On Mon, 2003-12-01 at 08:13, Karsten M. Self wrote:
> on Sun, Nov 30, 2003 at 11:01:35PM +0100, John Smith (firstname.lastname@example.org) wrote:
> > Hi All,
> > checked google, asked this before on irc, didn't get a
> > usable answer (can't find any use of /etc/login.defs).
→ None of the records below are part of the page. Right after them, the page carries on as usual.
Relaxed structures: I4/m Nb21S8(100) on Fm-3m BaSe(100)

2 cells of Nb21S8(100) on 5 of BaSe(100), with [001] along [001]; the film is strained by −1.6% and −1.7% in the plane and +1.8% along its normal. The learned potential PET-MAD placed the film on the substrate, for up to three pairs of terminations. DFT then relaxed up to 6 Å on each side of the interface, with the rest of the substrate held and the rest of the film rigid, and the same atoms of each slab alone.

The interface (30 Ba, 84 Nb, 32 S and 30 Se atoms), relaxed in r2SCAN+rVV10:
176
Lattice="4.6734 4.6734 0 -14.0203 9.3468 0 0 0 48" pbc="T T F"
Se 0.002 0.005 6.54
Se -4.672 4.679 6.54
Se 0.002 4.679 6.54
Se -9.345 9.352 6.54
Se -4.672 9.352 6.54
Ba -2.334 2.341 6.562
Ba 2.339 2.34 6.562
Ba -7.008 7.014 6.562
Ba -2.334 7.014 6.562
Ba -7.008 11.687 6.562
Ba 0.003 0.005 9.792
Se -2.335 2.343 9.798
Se 2.338 2.343 9.798
Ba -4.67 4.679 9.792
Ba 0.003 4.679 9.792
Se -7.009 7.017 9.798
Se -2.335 7.017 9.798
Ba -9.344 9.352 9.792
Ba -4.67 9.352 9.792
Se -7.008 11.69 9.798
Se 0 0 13.113
Ba -2.337 2.337 13.113
Ba 2.337 2.337 13.113
Se -4.673 4.673 13.113
Se 0 4.673 13.113
Ba -7.01 7.01 13.113
Ba -2.337 7.01 13.113
Se -9.347 9.347 13.113
Se -4.673 9.347 13.113
Ba -7.01 11.684 13.113
Ba 0 0 16.417
Se -2.337 2.337 16.417
Se 2.337 2.337 16.417
Ba -4.673 4.673 16.417
Ba 0 4.673 16.417
Se -7.01 7.01 16.417
Se -2.337 7.01 16.417
Ba -9.347 9.347 16.417
Ba -4.673 9.347 16.417
Se -7.01 11.684 16.417
Ba 2.322 2.353 19.63
Se -0.045 4.72 19.644
Se -9.326 14.001 19.633
Ba -2.325 2.327 19.684
Se -4.631 4.633 19.718
Ba -2.384 7.059 19.706
Ba -7.038 7.04 19.792
Se -4.659 9.334 19.771
Se -9.376 9.378 19.758
Ba -6.944 11.619 19.753
Se 2.177 2.5 22.73
Ba -9.231 13.908 22.799
Ba -0.098 4.775 22.887
Ba -4.876 4.881 22.959
Se -7.117 7.121 22.963
Ba -9.444 9.449 23.085
Se -2.348 7.028 23.619
Se -6.919 11.598 23.601
Se -2.218 2.222 23.686
Ba -4.685 9.363 23.661
Nb 1.651 3.029 25.475
S -12.206 9.844 25.558
S -9.838 12.21 25.556
Nb -0.723 0.729 25.684
Nb -3.362 5.904 25.943
Nb -1.225 8.042 25.943
Nb -1.124 3.437 25.989
Nb 1.243 5.802 25.989
Nb -10.526 7.972 26.107
Nb -7.966 10.531 26.104
S -8.751 6.394 26.626
S -6.39 8.755 26.626
S -3.53 3.535 26.745
S -1.083 5.763 26.81
Nb -6.221 6.224 26.991
Nb -3.893 8.57 27.127
Nb -10.473 10.479 27.258
Nb -8.192 12.869 27.346
Nb 0.774 1.589 27.82
Nb 3.092 3.906 27.82
S -4.034 6.341 28.179
S -1.666 8.709 28.18
Nb -1.944 1.954 28.329
Nb 0.409 4.274 28.334
Nb -8.364 8.368 28.323
Nb -6.043 10.72 28.329
Nb -2.362 4.702 28.789
Nb -0.024 7.04 28.789
Nb -7.982 5.662 29.177
Nb -5.659 7.985 29.177
Nb -11.225 8.902 29.572
Nb -8.901 11.227 29.572
Nb 2.294 2.384 30.042
Nb -0.047 0.052 30.073
Nb -5.236 5.238 30.088
Nb -2.889 7.563 30.081
S -9.591 7.263 30.281
S -7.257 9.597 30.28
Nb -0.404 2.753 30.599
Nb 1.933 5.09 30.599
Nb -3.149 3.169 31.176
Nb -0.812 5.506 31.176
S -7.241 4.905 31.54
S -4.905 7.242 31.54
Nb -7.403 7.409 31.503
Nb -5.066 9.746 31.503
S -10.184 10.18 31.511
S -7.847 12.517 31.511
Nb -12.502 10.171 32.354
Nb -10.165 12.508 32.354
Nb -3.339 5.663 32.49
Nb -1.002 8 32.49
Nb -10.217 7.885 32.579
Nb -7.881 10.222 32.579
S -1.418 3.783 32.839
S 0.919 6.12 32.839
Nb -1.218 1.23 33.033
Nb 1.119 3.567 33.033
Nb -7.789 5.463 33.909
Nb -5.452 7.8 33.909
S -5.255 5.243 34.099
S -2.918 7.579 34.099
Nb -10.481 10.501 34.365
Nb -8.144 12.838 34.365
Nb -3.335 3.354 34.453
Nb -0.999 5.69 34.453
Nb -8.195 8.204 34.582
Nb -5.859 10.541 34.582
Nb 0.735 1.616 35.446
S -1.762 1.787 35.405
Nb 3.071 3.953 35.446
S 0.575 4.123 35.405
S -10.514 8.201 35.419
S -8.177 10.538 35.419
Nb -3.525 5.857 35.76
Nb -1.188 8.194 35.76
Nb -6.261 6.243 36.357
Nb -3.924 8.58 36.357
S -11.095 11.113 36.671
S -8.758 13.449 36.671
Nb -1.423 3.777 36.887
Nb 0.914 6.114 36.887
Nb -8.972 6.633 36.851
Nb -6.635 8.97 36.851
Nb -9.455 9.463 37.372
Nb -7.118 11.8 37.372
Nb -0.999 1.009 37.777
Nb 1.338 3.346 37.777
Nb -4.294 4.294 38.161
Nb -1.957 6.631 38.161
Nb -7.07 4.729 38.626
Nb -4.733 7.066 38.626
S -2.646 2.666 38.727
S -0.309 5.003 38.727
Nb -12.253 9.935 38.677
Nb -9.916 12.272 38.677
Nb -7.428 7.428 39.123
Nb -5.091 9.765 39.123
Nb -10.118 7.786 39.673
Nb -7.781 10.123 39.673
Nb -0.459 2.815 39.904
Nb 1.877 5.152 39.904
S -0.271 0.287 40.232
S 2.065 2.624 40.232
S -3.197 5.539 40.191
S -0.86 7.876 40.191
Nb -10.224 10.234 40.625
Nb -7.888 12.571 40.625
Nb -3.174 3.18 40.933
Nb -0.837 5.517 40.933
Nb -5.586 5.589 40.867
Nb -3.249 7.926 40.867
Nb -8.297 5.968 41.409
Nb -5.961 8.305 41.409
S -8.486 8.489 41.488
S -6.149 10.825 41.488

The strained slab of I4/m Nb21S8(100) alone (84 Nb and 32 S atoms), relaxed in r2SCAN+rVV10:
116
Lattice="4.6734 4.6734 0 -14.0203 9.3468 0 0 0 30.24" pbc="T T F"
S -12.171 9.846 7.067
S -9.836 12.181 7.067
Nb -0.712 0.723 7.236
Nb 1.623 3.062 7.235
Nb -1.106 3.456 7.648
Nb -3.456 5.81 7.638
Nb 1.231 5.793 7.648
Nb -1.119 8.147 7.638
Nb -10.422 8.115 7.889
Nb -8.106 10.431 7.889
S -8.736 6.405 8.322
S -6.397 8.743 8.322
S -3.469 3.483 8.461
S -1.132 5.82 8.461
Nb -6.205 6.21 8.704
Nb -3.87 8.548 8.701
Nb -10.528 10.538 8.909
Nb -8.184 12.868 8.904
Nb 0.765 1.583 9.432
Nb 3.103 3.92 9.432
S -4.009 6.349 9.837
S -1.672 8.685 9.837
Nb -1.928 1.945 9.963
Nb 0.409 4.281 9.964
Nb -8.381 8.391 9.993
Nb -6.042 10.725 9.998
Nb -2.358 4.708 10.473
Nb -0.021 7.045 10.473
Nb -7.989 5.66 10.836
Nb -5.652 7.996 10.836
Nb -11.226 8.894 11.204
Nb -8.889 11.231 11.204
Nb -0.03 0.04 11.689
Nb 2.306 2.377 11.691
Nb -5.231 5.235 11.719
Nb -2.895 7.573 11.717
S -9.586 7.26 11.94
S -7.25 9.596 11.939
Nb -0.386 2.741 12.242
Nb 1.95 5.078 12.242
Nb -3.135 3.16 12.822
Nb -0.798 5.497 12.822
Nb -7.389 7.4 13.149
Nb -5.052 9.736 13.149
S -7.227 4.896 13.186
S -4.891 7.233 13.186
S -10.17 10.171 13.157
S -7.833 12.507 13.157
Nb -12.488 10.161 14
Nb -10.151 12.498 14
Nb -3.325 5.653 14.136
Nb -0.988 7.99 14.136
Nb -10.203 7.876 14.225
Nb -7.867 10.213 14.225
S -1.404 3.774 14.485
S 0.933 6.11 14.485
Nb -1.204 1.221 14.679
Nb 1.133 3.558 14.679
Nb -7.775 5.454 15.555
Nb -5.438 7.79 15.555
S -5.241 5.233 15.745
S -2.904 7.57 15.745
Nb -10.467 10.491 16.011
Nb -8.13 12.828 16.011
Nb -3.321 3.344 16.099
Nb -0.984 5.681 16.099
Nb -8.181 8.194 16.228
Nb -5.845 10.531 16.228
Nb 0.749 1.607 17.092
S -1.748 1.777 17.051
Nb 3.085 3.943 17.092
S 0.589 4.114 17.051
S -10.499 8.192 17.065
S -8.163 10.529 17.065
Nb -3.511 5.847 17.406
Nb -1.174 8.184 17.406
Nb -6.247 6.234 18.003
Nb -3.91 8.57 18.003
S -11.081 11.103 18.317
S -8.744 13.44 18.317
Nb -1.409 3.768 18.533
Nb 0.928 6.105 18.533
Nb -8.958 6.624 18.497
Nb -6.621 8.96 18.497
Nb -9.441 9.453 19.018
Nb -7.104 11.79 19.018
Nb -0.985 1 19.423
Nb 1.352 3.337 19.423
Nb -4.28 4.284 19.807
Nb -1.943 6.621 19.807
Nb -7.056 4.72 20.272
Nb -4.719 7.057 20.272
Nb -12.239 9.925 20.323
Nb -9.902 12.262 20.323
S -2.632 2.656 20.373
S -0.295 4.993 20.373
Nb -7.414 7.419 20.769
Nb -5.077 9.755 20.769
Nb -10.104 7.777 21.319
Nb -7.767 10.113 21.319
Nb -0.445 2.806 21.549
Nb 1.891 5.142 21.549
S -3.183 5.529 21.837
S -0.846 7.866 21.837
S -0.257 0.278 21.878
S 2.079 2.614 21.878
Nb -10.21 10.225 22.271
Nb -7.874 12.562 22.271
Nb -5.572 5.579 22.513
Nb -3.235 7.916 22.513
Nb -3.16 3.17 22.579
Nb -0.823 5.507 22.579
Nb -8.283 5.958 23.055
Nb -5.947 8.295 23.055
S -8.472 8.479 23.134
S -6.135 10.816 23.134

> > What is the rationale behind the PATH environment variable?
> > Running woody I get
> > /usr/local/bin:/usr/bin:/bin:/usr/bin/X11:/usr/games
> > as a normal user. As root I get
> > /usr/local/sbin:/usr/local/bin:/usr/sbin:/usr/bin:/sbin:/bin:
> > /usr/bin/X11
> > Thinking security I would expect them the other way around.
> Then change it.
> If you're not allowing world write to /usr/local/(s)bin, you should be
> OK. The usual justification is that your locally defined commands
> superscede system commands.
thanks for your remarks, they answer most of my questions,
as did a thorough grep session on debian-policy, (thanks Paul). What
I'm bothered with is that convenience takes precedence over security
in this case. The example of an [evil/compromised] application
manager with write access to one of the /local directories, who
inserts a trojan named passwd is probably obvious to all. <Asbestos>
Two other os-es that I'm thoroughly familiar with, Netware and
Windows, insert for this exact reason the system paths before the
local paths. </Asbestos>
Karstens remark that I'm allowed to change this, brings the
obvious question: does this break things? So if I change the default
paths to /sbin:/bin:/usr/sbin:/usr/bin:/usr/local/sbin:/usr/local/bin
and /bin:/usr/bin:/usr/local/bin, will this prevent things from
Last extra question: does /etc/login.defs work or not?